5. Finally, there is the potential for the university to use Jerome as a platform for future development: Jerome already sits in a ‘suite’ of interconnecting innovative institutional web services (excuse the unintentional alliteration!) which include the Common Web Design presentation framework, Total ReCal space/time data, lncn.eu URL shortener and link proxy, a university-wide open data platform, and the Nucleus data storage layer. Just as each of these (notionally separate) services has facilitated the development of all the others, so it’s likely that Jerome will itself act as a catalyst for further innovation.

The Re-Architecting of Jerome

Posted on July 12th, 2011 by Nick Jackson

Over the past few days I’ve been doing some serious brain work about Jerome and how we best build our API layer to make it simultaneously awesomely cool and insanely fast whilst maintaining flexibility and clarity. Here’s the outcome.

To start with, we’re merging a wide variety of individual tables1 – one for each type of resource offered – into a single table which handles multiple resource types. We’ve opted to use all the fields in the RIS format as our ‘basic information’ fields, although obviously each individual resource type can extend this with their own data if necessary. This has a few benefits; first of all we can interface with our data easier than before without needing to write type-specific code which translates things back to our standardised search set. As a byproduct of this we can optimise our search algorithms even further, making it far more accurate and following generally accepted algorithms for this sort of thing. Of course, you’ll still be able to fine-tune how we search in the Mixing Deck.

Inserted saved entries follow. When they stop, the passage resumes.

First-principles data

When Al1 As5 Ga2 In2 in #44 ((001)-plane biaxial strain: +2.4%) is calculated with PBEsol, the longest distance from As to its first shell of neighbours is 2.628 Å and the strain normal to the (001) plane is -2.500 %. We ran PBEsol on As1 Mn1 in #62 ((001)-plane biaxial strain: -0.5%) and found that its longest distance from As to its first shell of neighbours is 2.535 Å and its strain normal to the (001) plane is 0.419 %. We ran PBE on In3PAsSb in Cm (+2.25% biaxial strain in the (001) plane) and found that its longest distance from As to its first shell of neighbours is 2.726 Å and its strain normal to the (001) plane is -1.958 %. When As3 In4 N1 in #25 ((010)-plane biaxial strain: +1%) is calculated with LDA, the longest distance from As to its first shell of neighbours is 2.656 Å and the strain normal to the (010) plane is -0.694 %.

Task: estimate the PBE+D4 result for fluorite-type Ga2Au (+3% strain along [001], no Poisson relaxation).
Answer: computed energy gap 0.00 eV
In the lab, unstrained Ga2Au (CaF2 type, Fm-3m) shows a band gap of 0 eV (a metal, no gap).

Task: estimate the GW (G0W0 from PBE) result for orthorhombic FeSe2 (under biaxial strain of -1.2% in the (100) plane).
Answer: computed energy gap 0.77 eV
When unstrained FeSe2 (Pnnm) is measured, the band gap is 0.9 eV.

Q: What does HSE06+D3(BJ) give for rock-salt SrS (space group Fm-3m)?
A: The computed energy gap is 3.39 eV.
Experiment gives it a band gap of 4.1 eV.

Q: What does TASK give for ordered Ga0.5Al0.5Sb (space group P-4m2)?
A: The computed energy gap is 1.19 eV.

Q: What does r²SCAN give for zincblende ZnS (space group F-43m) ((001)-plane biaxial strain: +2.4%, cell clamped out of plane)?
A: The computed energy gap is 2.44 eV.
When unstrained ZnS (β, F-43m) is measured, the band gap is 3.6 eV (0 K).

Task: estimate the HSE06@PBE result for KSe3Br (space group R3m).
Answer: computed energy gap 1.99 eV

Q: What does PBE0@PBE give for PdK2Br4 (space group P4/mmm) (at the lattice parameters of K2PdCl4)?
A: The computed energy gap is 3.02 eV.
In the lab, unstrained PdK2Br4 (P4/mmm) shows an optical gap of 1.82 eV (single crystal, 8 K, optical absorption).

Task: estimate the GW (G0W0 from PBE) result for zinc-blende AlAs (space group F-43m) (at 8 GPa).
Answer: computed energy gap 1.89 eV
Measurements on AlAs (F-43m) at ambient pressure find a band gap of 2.17 eV (298 K).

Task: estimate the GW (G0W0 from PBE) result for rocksalt BaSe (space group Fm-3m) (-0.5% axial strain in the [110] direction).
Answer: computed energy gap 3.08 eV
Experimentally, unstrained BaSe (NaCl structure, Fm-3m) has a band gap of 3.42 eV (2 K, indirect, X-Gamma).

Q: What does SCAN give for ZnO (space group F-43m)?
A: The computed energy gap is 1.08 eV.
When ZnO (F-43m) is measured, the band gap is 3.27 eV (zinc blende).

Q: What does r²SCAN give for CaPd (space group Pm-3m) (on the lattice of CaCd)?
A: The computed energy gap is 0.00 eV.

Q: What does PBE give for Mg3CaO4 (space group Pm-3m)?
A: The computed energy gap is 3.40 eV.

First-principles data

r2SCAN+rVV10 run on (O2)Al2F8 [P21, monoclinic] finished: energy of formation = -2.62 eV/atom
DFT results

Calculations on the (1 0 0) surface of hafnium titanate (HfTiO₄) [I4̄m2] (5.8 Å film) with PBEsol yield an ionization energy of 6.66 eV.

With LDA, we obtain for B2 IrAl [Pm3̄m] a lattice constant a of 2.978 Å. Experimentally, it has a = 2.988 Å (polycrystal, X-ray diffraction).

To make this even easier to interface with from an admin side, we’ll be strapping some APIs (hooray!) on to this which support the addition, modification and removal of resources programmatically. What this means is that potentially anybody who has a resource collection they want to expose through Jerome can do, they just need to make sure their collection is registered to prevent people flooding it with nonsense that isn’t ‘approved’ as a resource. Things like the DIVERSE research project can now not only pull Jerome resource data into their interface, but also push into our discovery tool and harness Jerome’s recommendation tools. Which brings me neatly on to the next point.

Recommendation is something we want to get absolutely right in Jerome. The amount of information out there is simply staggering. Jerome already handles nearly 300,000 individual items and we want to expand that to way more by using data from more sources such as journal table of contents. Finding what you’re actually after in this can be like the proverbial needle in a haystack, and straight search can only find so much. To explore a subject further we need some form of recommendation and ‘similar item engine. What we’re using is an approach with a variety of angles.

At a basic level Jerome runs term extraction on any available textual content to gather a set of terms which describe the content, very similar to what you’ll know as tags. These are generated automatically from titles, synopses, abstracts and any available full text. We can then use the intersection of terms across multiple works to find and rank similar items based on how many of these terms are shared. This gives us a very simple “items like this” set of results for any item, with the advantage that it’ll work across all our collections. In other words, we can find useful journal articles based on a book, or suggest a paper in the repository which is on a similar subject to an article you’re looking for.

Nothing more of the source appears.